## Assignment
According to the article about the art program at Reutlinger, who encouraged Beatrice Meyer to work with oil paints?

## Source extract
-=-=-=-=-

Art brings out creativity, lifts spirits at Reutlinger

Beatrice Meyer’s “Dutch Landscape” is awash in vibrant reds, greens and blues; earth and sky touch in soft strokes that belie the inspiration she gets from impressionist masters.

Meyer, 80, a retired journalist and former editor of the Vermont Journal — whom everyone calls “Bea” — has been painting for four years now, thanks to the Art With Elders program at Danville’s Reutlinger Community for Jewish Living.

A stroke survivor, Meyer says it was Reutlinger’s art director, Betty Rothaus, who encouraged her to work with oil paints. “I feel very good when I’m painting,” Meyer says from her room, her sentences short yet spirited.

Meyer — along with eight other residents from Reutlinger — was chosen for the 13th Art with Elders (AWE) annual exhibit that opened with a festive reception Sept. 12 at Rincon Center in San Francisco. Meyer’s son was one of hundreds of family members and caregivers who came to honor the 90 artists that afternoon.

“We gathered together to celebrate and honor these elders who continue to show us in the deepest sense, what choosing life really means,” says Rothaus. “Despite physical and cognitive ills, these seniors — some over 100 years of age — refuse to allow anything to overshadow their vibrant, creative and generous spirits.”

-=-=-=-=-

## Information given

# Output of a DFT surrogate for possibly hypothetical materials

ML-r2SCAN+rVV10 run on amorphous Ge53Fe47 oxide (remark: a learned potential made the glass) finished: energy of formation = -1.88 eV atom⁻¹
ML-r2SCAN+rVV10 run on a-Si0.94Ge0.04Al0.02O1.99 (remark: a learned potential made the glass) finished: energy of formation = -2.92 eV atom⁻¹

ML estimates for materials that may not exist:

ML-r²SCAN gives a (110)-oriented surface of HgNZr₃ (P4/mmm) an E_surf of 1.8 J m⁻². ML-r²SCAN gives Y in Al at 700 K a grain boundary segregation free energy of -0.9 eV. ML-r2SCAN+U predicts that TaY3O8 (P21) has an estimated band gap of 3.6 eV. ML-r2SCAN+rVV10 gives monoclinic NbTe₂(101̄)/orthorhombic SiS₂(100) (remark: this method failed a lab check) a W_sep of 0.2 J m⁻². ML-r²SCAN gives Ac₁₆Mn₃Si₄W (C2/c) an unscreened plasma frequency of 1.3 eV. ML-r²SCAN gives crystalline AgTi on amorphous ZrO2 with 4.5 O/nm² between them (remark: a learned potential made the glass) an unrelaxed work of separation of 3.7 J m⁻². ML-HSE06 predicts that F₁₀HgZr₂ (C2/c) has an estimated band gap of 6.1 eV. ML-r2SCAN+rVV10 predicts that C₇H₈ZnN₄O₅As (P2₁) has an effective mass of electrons of 13 m0. ML-r2SCAN+rVV10 predicts that antifluorite Li₂O(111)/orthorhombic YGe(001), fit 3 (remark: this method failed a lab check) has a W_sep of 0.8 J m⁻². ML-r²SCAN gives Sc3Rh7B2 (R-3m) an estimated band gap of 0.0 eV. ML-r2SCAN+rVV10 gives an AuAl₂(111) contact to monolayer MoSSe (S side down) an unrelaxed work of separation W_sep of 0.8 J m⁻². ML-r2SCAN+rVV10 predicts that CrAsS₄ (2L) (remark: this method failed a lab check) has a work of separation W_sep of 0.26 J m⁻². ML-r²SCAN gives a CoAs contact to 3C-SiC(001) a γ_int of 1.7 J m⁻². ML-HSE06 predicts that interstitial Cu in CuFeSe2 (I-42d) (remark: further charges may be stable) has a (+/0) defect level above the top of the valence band of 1.2 eV. ML-r²SCAN predicts that a (101̄0)-oriented surface of O₂PbZr₄ (P6₃/mmc) has a vacuum work function of 3.6 eV. ML-r2SCAN+rVV10 predicts that amorphous Ta₀.₆₆Si₀.₂₈Sr₀.₀₆Ox (remark: a learned potential made the glass) has a mass density (ρ) of 6.0 g/cm3.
A fitted model's guesses for materials that may not exist:

Task: estimate the ML-r2SCAN+rVV10 shifted to the HSE06 gap result for Ba11H21NO7 (#4).
Answer: predicted optical absorption onset relative to E_g 0.16 eV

ML-r2SCAN+rVV10 predicts that Pb4 Sc1 Te5 in I4/mmm has a Drude plasma frequency of 1.92 eV.

ML-r2SCAN with HSE06's shift gives amorphous Ta47Ti32Zn21 oxide (remark: a learned potential made the glass; this method failed a lab check) an estimated optical band gap E_g from the Tauc plot of 4.32 eV.

an ML model of the study of adsorption in HSE06 (starting from r2SCAN's structures) gives the (111) surface of Ba2NiMoO6 in Fm-3m an oxygen adsorption energy calculated with the HSE06 hybrid functional of 2.44 eV.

-=-=-=-=-

## Solution to the problem
Betty Rothaus, Reutlinger's art director.